The Atlantis Mission has a problem: the Wraith seem to know their every move, and have ambushed them on 5 out of their 9 off-world missions - even the ones to planets that are uninhabited. McKay proves the severity of the situation by getting shot in the face in the first five minutes of the episode. Obviously, there is a mole in the city. Weir suspends all gate travel until she's had a chance to interrogate interview each of the Athosians.

Tensions rise between Sheppard and Sgt. Bates, who is conducting the investigation, between Halling and Teyla, who is seen as a collaborator against her own people, and between the Earthlings and the Athosians generally. So when McKay and Zelenka figure out how to open an upper hatch above the Jumper bays, Sheppard and Ford head out for a stroll around the planet. They discover a large (about four times the size of the United States) and apparently habitable landmass only 25 minutes away by Puddle Jumper.

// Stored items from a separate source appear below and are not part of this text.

DFT (PBEsol) gives a neutral Al-on-Ga antisite defect (site 3 of 4) in indium gallium aluminum antimonide In3Ga4AlSb8 [No. 8] (48-atom cell, from the pure elements) a defect formation energy of -0.01 eV.
HSE06 hybrid DFT gives a neutral Rh-on-Ni antisite defect in La-Rh-Ni-Ga compound LaRhNiGa2 [No. 129] (30-atom cell, from the pure elements) (remark: doubtful: it includes the strain energy of another functional's geometry) a defect formation energy of -0.91 eV.
DFT (PBEsol) gives a neutral vacancy on the Y sublattice in a sheet of YSiTe3 (40-atom cell, from the pure elements) (remark: doubtful) a defect formation energy of 6.30 eV.
PET-OMAD-S (machine-learned potential) predicts that a neutral Sb-on-As antisite in Ga4AsSb3 [P-4m2] (32-atom cell, from the pure elements) has a defect formation energy of 0.26 eV.
r2SCAN meta-GGA gives a neutral native N interstitial in tungsten aluminum nitride WAlN2 [No. 156] (32-atom cell, from the pure elements) a defect formation energy of 1.25 eV.
HSE06+D3(BJ) predicts that a neutral Sb vacancy (site 2 of 3) in InSb3S2Te4 [P1] (30-atom cell, from the pure elements) (remark: doubtful: it includes the strain energy of another functional's geometry) has a defect formation energy of 2.08 eV.
r2SCAN+D3(BJ) predicts that a neutral Sn interstitial in Hf4SnSe10 [C2/m] (30-atom cell, from the pure elements) has a defect formation energy of 0.44 eV.
GAM gives a neutral native C interstitial in Ti5NbCN5 [No. 156] (48-atom cell, from the pure elements) (remark: doubtful: it includes the strain energy of another functional's geometry) a defect formation energy of 7.34 eV.
r2SCAN meta-GGA gives a neutral Ag vacancy (site 1 of 2) in Ag4GeSb3Te8 [R-3m] (32-atom cell, from the pure elements) a defect formation energy of 0.14 eV.
r2SCAN+rVV10 gives a neutral vacancy on the vanadium sublattice in Nb-V-Fe compound NbVFe2 [No. 123] (32-atom cell, from the pure elements) (remark: doubtful: it includes the strain energy of another functional's geometry) a defect formation energy of 3.13 eV.
r2SCAN meta-GGA predicts that a neutral vacancy on the Ir sublattice (site 2 of 4) in Y-Zr-Ir compound Y3ZrIr8 [No. 8] (36-atom cell, from the pure elements) has a defect formation energy of 2.36 eV.
DFT (PBEsol) gives a neutral native Au interstitial in Pd-Au-In compound Pd11Au4In9 [No. 65] (48-atom cell, from the pure elements) a defect formation energy of 1.87 eV.
r2SCAN+SOC gives a neutral C interstitial defect in niobium gallium antimonide Nb5Ga2Sb [No. 140] (32-atom cell, from the pure elements) (remark: doubtful: it includes the strain energy of another functional's geometry) a defect formation energy of 0.32 eV.
DFT (PBEsol) gives a neutral vacancy on the O sublattice (2-fold site) in mercury zinc oxide Hg2ZnO3 [No. 36] (36-atom cell, from the pure elements) a defect formation energy of 1.66 eV.
MACE-MPA-0 (machine-learned potential) gives a neutral native As interstitial in In6PAs2Sb3 [No. 8] (24-atom cell, from the pure elements) a defect formation energy of 1.57 eV.
optB88-vdW predicts that a neutral Nb vacancy (site 3 of 3) in Nb3MoS7Se [R3m] (36-atom cell, from the pure elements) (remark: doubtful: it includes the strain energy of another functional's geometry) has a defect formation energy of 5.80 eV.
Simulation summary

When Hf7TiC5 [Cm] is calculated with DFT (r2SCAN), the average distance from Hf to its 3 nearest neighbors is 2.264 Å and the average distance from Ti to its 3 nearest neighbors is 2.177 Å.
We ran DFT (PBEsol) on Hf2TiZr3N4 [Cm] and found that its average distance from Hf to its 3 nearest neighbors is 2.223 Å and its average distance from Ti to its 3 nearest neighbors is 2.073 Å.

Simulation summary

Calculations on NiPtCoFe in Cm with GGA-PBE yield an electronic density of states near the Fermi level (within about 0.4 eV) of 0.928 states/eV per atom, a spin polarisation near the Fermi level of -47.53 % and a largest on-site spin moment of 2.716 Bohr magnetons. With PET-OMAD-S (machine-learned potential), we obtain for Pt6Ge2Si in P-6 an elastic modulus C44 of 73.14 GPa. Calculations on a (001)-oriented TiSe surface in Pnma (slab thickness = 6.3 Å) with GGA-PBE yield a surface formation energy of 0.77 J/m². Calculations on indium substituting for silicon (site 5 of 7) in SnSi7C8 in Cm (1 in every 14 substituted) with r²SCANh (remark: doubtful) yield a net spin magnetization integrated over the cell of 0.000 Bohr magnetons and a largest on-site spin moment of 0.006 Bohr magnetons. With r²SCAN+D3(BJ), we obtain for B2 CeTe an electronic density of states near the Fermi level (within about 0.2 eV) of 2.412 states/eV per atom, a mean Fermi speed of 1.040 10⁵ m/s, a spin polarisation near the Fermi level of 89.46 % and a largest on-site spin moment of 1.372 Bohr magnetons. Experimentally, CeTe (Fm-3m) has an ordered moment of 0.3 μB (for Ce). Calculations on a (11-20)-oriented wurtzite AlP surface (slab thickness = 7.8 Å) with GGA-PBE yield an electron affinity (EA) of 3.93 eV. With GGA-PBEsol, we obtain for the (010) surface of Ru2P in Pnma (3.8 Å film) an electronic density of states near the Fermi level (within about 0.2 eV) of 1.259 states/eV per atom. Calculations on SnZrGeSi3N8 in Pm with r²SCAN+rVV10 (remark: doubtful) yield a hole effective mass m_h* harmonically averaged over directions of 2.410 mₑ. With GGA-PBEsol, we obtain for manganese substituting for magnesium in InMgBa2Ge2 in Pmm2 (1 in every 4 substituted) an energy of substitution of 0.98 eV. With LAK, we obtain for baddeleyite-type HfO2 a calculated direct band gap of 4.824 eV. As measured, it has a smallest direct gap of 5.61 eV (monoclinic, powder, 300 K, diffuse reflectance). With LDA, we obtain for a sheet of GaTe in R3m (3 layers) (remark: doubtful) an IP of 4.86 eV. Experiment gives GaTe (C2/m) an ionisation energy of 4.95 eV. With PET-OMAD-S (machine-learned potential), we obtain for a two-dimensional (2D) nanosheet of BiSbSe2Te in R3m (1L) (remark: doubtful: it includes the strain energy of another functional's geometry) a formation energy per atom of -0.22 eV/atom. With SevenNet-l3i5 (machine-learned potential), we obtain for a neutral vacant barium site in In4Ba in I4/mmm (25-atom supercell, Ba-rich conditions) (remark: doubtful) an E_f of 2.19 eV. Calculations on TaNbN2 in P-6m2 with GGA-PBEsol yield a cell length a of 2.930 Å, a c-axis lattice parameter of 5.732 Å, a mass density of 11.76 g/cm3, a mean distance to the closest neighbouring atom of 2.215 Å and a shortest interatomic distance of 2.213 Å. Calculations on Sn3TiSi4S16 in I-4m2 with PBE+D3(BJ) yield an electron band mass of 0.69 mₑ. Calculations on Sn2Si3C5 in P3m1 with GGA-PBE yield a formation energy per atom of 0.32 eV/atom.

Bates wants to immediately deport all of the Athosians to the continent, thereby solving the security problem. Sheppard is horrified by the suggestion, but they are saved from a sticky moral debate by Halling independently volunteering to take the rest of the Athosians (who had been grumbling about leaving anyway) and explore the continent. Teyla stays behind, as a member of Sheppard's team and the one Athosian who has been above suspicion this whole time. With the Athosians gone, they resume normal gate travel.

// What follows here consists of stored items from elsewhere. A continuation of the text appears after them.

Simulation summary

According to DFT (PBEsol), the band of the Si-H stretch of SiH bonded to Ge and two Si (one mode per cell) at the reacting site before the step GeH3* → GeH* + H2(g) (at two bonded surface atoms (Ge-GeH3 and Ge-H)) on otherwise H-terminated Si(110) (1.3 nm² cell) has an average length of the bonds undergoing the stretching vibration of 1.508 angstrom. According to DFT (PBEsol), the band of the symmetric Al-O stretch of OH bonded to two Al (mixed with the skeletal bend at Al bonded to five O; one mode per cell) on a-Al₂O₃ terminated by OH at an areal density of 7.2 nm⁻² (1.1 nm² cell) (remark: one small patch, and a learned potential made the glass) has an average length of the bonds undergoing the stretching vibration of 1.839 angstrom. According to DFT (PBEsol), the band of the symmetric N-H stretch of weakly hydrogen-bonded NH2 bonded to Si (2 modes per cell) at the reacting site after the step N-H* + Hf(MeCp)2Me(OMe) → N-Hf(MeCp)2(OMe)* + CH4 on β-Si₃N₄(0001) with 6.0 NH₂/nm² and 6.0 NH/nm² (1.5 nm² cell) (remark: the product may have lower forms) has an average length of the bonds undergoing the stretching vibration of 1.024 angstrom. According to r2SCAN+rVV10, the band of the O-H stretch of hydrogen-bonded OH bonded to two Hf (the higher in wavenumber of 2 such; one mode per cell) at the reacting site after the step O-H* + Hf(OMe)4 → O-Hf(OMe)3* + MeOH on hydroxylated (1̄11) face of monoclinic-phase HfO₂ with singly coordinated OH at 2.3 nm⁻² and bridging OH at 2.3 nm⁻² (1.3 nm² cell) (remark: the product may have lower forms) has an average length of the bonds undergoing the stretching vibration of 0.979 angstrom, a Cartesian interatomic force constant along the bond of 41.7 eV/Å² and a hydrogen-bonding distance r(H···O) of 1.97 angstrom. According to rev-vdW-DF2, the band of the Si-O stretch of OH bonded to Si (mixed with the motion of the slab's own bonds; the lower in wavenumber of 2 such; one mode per cell) at the reacting site before the step O-H* + SiH2I2 → O-SiH2I* + HI on amorphous SiO2 with 4.1 OH per nm² (1.5 nm² cell) (remark: one small patch, and a learned potential made the glass) has an average length of the bonds undergoing the stretching vibration of 1.649 angstrom. According to rev-vdW-DF2, the band of the Ge-S stretch of SH bonded to Ge (one mode per cell) at the reacting site after the step H2S(g) → SH* + H* (at two bonded surface atoms (bare Ge and bare Ge)) on otherwise H-covered Ge(110) (1.4 nm² cell) (remark: the product may have lower forms) has an average length of the bonds undergoing the stretching vibration of 2.274 angstrom. At the rev-vdW-DF2 level, the band of the Al-F stretch of F bonded to Al (3 modes per cell) on AlN(0001), with three F for every four top Al atoms (1.0 nm² cell) (remark: the slab has an unscreened polarization field) shows an average length of the bonds undergoing the stretching vibration of 1.689 angstrom. According to r2SCAN+rVV10, the band of the symmetric Ru-F stretch of F bonded to three Ru (one mode per cell) at the reacting site before the step F* + H* → HF (earlier: HF dissociates at a bond to H) on adsorbate-free Ru(0001) (1.0 nm² cell) has an average length of the bonds undergoing the stretching vibration of 2.251 angstrom and a Cartesian interatomic force constant along the bond of 2.1 eV/Å².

Simulation summary

According to PET-OMat-S (machine-learned potential), BaSrBr2I2 [Imma] (remark: doubtful: the cell and its end members may not have kept one structure) has an alloy formation enthalpy from the P4/nmm parent compounds BaBrI and SrBrI of 4.995 meV atom⁻¹. According to DFT (PBEsol), Sr3BaBr4I4 [#107] (remark: doubtful: the cell and its end members may not have kept one structure) has an alloy formation enthalpy from the P4/nmm parent compounds BaBrI and SrBrI of 3.761 meV atom⁻¹.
First-principles data

Cl on O's site in B-Nb2O5 (C2/c) (on the 8f site with 2 Nb neighbours at a mean 1.94 Å) was studied in HSE06, where its shortest Cl–Nb bond length, q = +1 equals 2.37 Å, its distance of the Cl atom from the lattice site, charge +1 equals 0.53 Å, its shortest Cl–Nb bond length, q = 0 equals 2.35 Å and its distance of the Cl atom from the lattice site, charge 0 equals 0.61 Å.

According to HSE06 ΔSCF on r2SCAN geometries, a Zn atom (neighbours O at 1.93, 1.94 and 1.99 Å; H at 1.72 Å; nearest metal Zn at 2.88 Å; 1.72 Å from the defect) at an O vacancy holding two H (charge 0; as two H on metals; the missing O was bonded to 2 In and 2 Zn; nearest metals Zn at 2.1 Å, In at 2.2 Å, Zn at 2.6 Å, In at 3.2 Å and Ga at 3.4 Å) in amorphous InGaZnO4 with a low mass density of 5.24 g cm⁻³ (remark: not checked against measurements; a learned potential made the glass; includes a lasting rearrangement of the glass) has a ΔE_B(Zn 2p) with respect to the pristine-film Zn average of -0.12 eV.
Calculated properties

r2SCAN predicts that the (11-20) surface plane of AlO6ScY2 (No. 148) (5.5 Å thick film) has a calculated electronic band gap of 4.16 eV. optB88-vdW gives the (110) surface plane of HfIrSn (No. 216) (8.9 Å thick film) a calculated electronic band gap of 0.00 eV. HSEsol gives the (110) surface plane of MgPd2Zr (No. 123) (6.8 Å thick film) a calculated electronic band gap of 0.00 eV. HSE06 gives the (11-20) surface plane of LaSSeY (No. 160) (8.0 Å thick film) a calculated electronic band gap of 0.00 eV. r²SCAN+SOC predicts that C3Hf2Zr2 (No. 2) has a calculated electronic band gap of 0.00 eV. DD-r²SCANH gives AuBO2 (C2/c) a calculated electronic band gap of 3.91 eV. HSE12s predicts that the (010) surface plane of MgPPd3 (No. 11) (5.9 Å thick film) has a calculated electronic band gap of 0.00 eV. LDA predicts that the (100) surface of Ca2Ag (I4/mcm) (14.8 Å film) has a calculated electronic band gap of 0.00 eV. HSEsol gives the (11-20) surface of MgCdHg3S5 (R3m) (8.3 Å film) a calculated electronic band gap of 2.05 eV. optB88-vdW predicts that the (101) surface plane of AlIn4Mg5 (No. 123) (9.4 Å thick film) has a calculated electronic band gap of 0.00 eV. r2SCAN predicts that the (110) surface plane of AgGaZn2 (No. 123) (9.6 Å thick film) has a calculated electronic band gap of 0.00 eV. WC predicts that an isolated sheet of STeW (No. 6) (1L nanosheet) has a calculated electronic band gap of 1.23 eV. vdW-DF2 gives a slab model of the (10-10) surface of B6MgSc2 (approximately 14 Å in thickness, {11-20}-oriented with respect to the parent hexagonal axes) a calculated electronic band gap of 0.00 eV. r²SCAN+D4 predicts that an isolated sheet of ClGa (No. 12) (N = 2 layers) has a calculated electronic band gap of 0.98 eV. HSE06 gives the (001) surface plane of As4Ba3Si2 (No. 15) (9.7 Å thick film) a calculated electronic band gap of 1.38 eV. r2SCAN predicts that a (10-11) film of SrO (about 15 Å thick) has a calculated electronic band gap of 2.20 eV.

Calculated properties

[r²SCAN] intermetallic NbIn2 (space group P4/mmm, no. 123): bulk modulus = 100 GPa
[r²SCAN] intermetallic TiAgIn2 (space group P4/mmm, no. 123): bulk modulus = 88 GPa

DFT results

Task: estimate the r2SCAN+rVV10 result for the neutral Zn vacancy in ZnH(OH) in P2_1, monoclinic (Zn-rich growth conditions).
Answer: E_f 1.05 eV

Calculated properties

When GaInAsSb (No. 25) is calculated with PBEsol, the volume per atom is 28.4 Å3/atom.

When TcN (technetium nitride) (No. 194) is calculated with PET-MAD-S 1.6 (machine-learned potential), the volume per atom is 9.6 Å3/atom.

When PtInGa (F-43m) is calculated with r²SCAN, the volume per atom is 19.8 Å3/atom.

We ran PBE on BPO4 (No. 154) (under 15 GPa pressure) and found that its volume per atom is 8.7 Å3/atom. Experimentally, BPO4 (P3121) at ambient pressure has a volume of 9.48 Å³/atom (diffraction).

When Cu3Au-type Zn3Ti is calculated with SevenNet-0 (machine-learned potential), the volume per atom is 15.1 Å3/atom. As measured, it has a volume of 15.20 Å³/atom (diffraction).

When cubic ZrO is calculated with r²SCAN, the volume per atom is 12.0 Å3/atom. In the lab, ZrO (Fm-3m) shows a volume of 12.33 Å³/atom (diffraction).

We ran PBE on MgCdSTe (No. 160) ((10-10) biaxial strain, ε = +2%) and found that its volume per atom is 30.1 Å3/atom.

When Cs2Tl2Br3Cl3 (Fmm2) (+1.6% uniaxial strain along [010]) is calculated with r²SCAN, the volume per atom is 37.7 Å3/atom.

When the Fe-Co-Ni compound Fe2CoNi (No. 166) is calculated with PET-OMat-S (machine-learned potential), the volume per atom is 11.2 Å3/atom.

When SrMoN2 (strontium molybdenum nitride) (No. 129) (under 20 GPa pressure) is calculated with SevenNet-l3i5 (machine-learned potential), the volume per atom is 13.4 Å3/atom.

When Pb2ZrNbO6 (lead zirconium niobium oxide) (No. 123) (uniaxial strain ∥ [001]: -2.25%) is calculated with MACE-MPA-0 (machine-learned potential), the volume per atom is 14.2 Å3/atom.

We ran PBE on karrooite (Ti2MgO5) (No. 63) ((001) biaxial strain, ε = +1.5%) and found that its volume per atom is 11.9 Å3/atom. Experiment gives unstrained Ti2MgO5 (Cmcm) a volume of 11.37 Å³/atom (diffraction).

On the first fascinating planet they visit, however, Teyla and Ford go off on their own to try to make contact with the local people. Teyla insists that she will do better completely alone, but the moment she is out of Ford's sight the Wraith attack the rest of the team. Sheppard goes down and they retreat through the gate. Teyla checks in, dragging an unconscious Ford, sometime later. Weir reluctantly lets them through, but when Ford reveals that he was hit from behind, and not by a Wraith weapon, Bates orders McKay to look through Teyla's stuff for hidden transmitters.

To his surprise, he actually finds one: the locket she always wears turns out to be a Wraith tracking device. Rather than confirming her as The Mole, though, this discovery has the opposite effect. The device is Ancient technology, which was dormant until Sheppard touched and activated it in the first episode. Teyla (and the Athosians) are exonerated, and Weir devises a way to use the locket as a trap for the Wraith. The trap works perfectly, and the base ends up with its very own captive Wraith prisoner, named Steve.

Tropes

  • Chekhov's Gun: Teyla's locket, introduced in the first episode.
  • Cyanide Pill: crossed with Self-Destruct Mechanism in the case of the Wraith, who can push a button on their armor to explode rather than be captured.
  • Red Herring Mole: Teyla, to some extent.
  • Stun Guns: It is revealed that Wraith weapons are intended to paralyze rather than kill, after McKay gets shot in the face with one.
    • The team also uses Tasers to capture a Wraith alive, with limited success.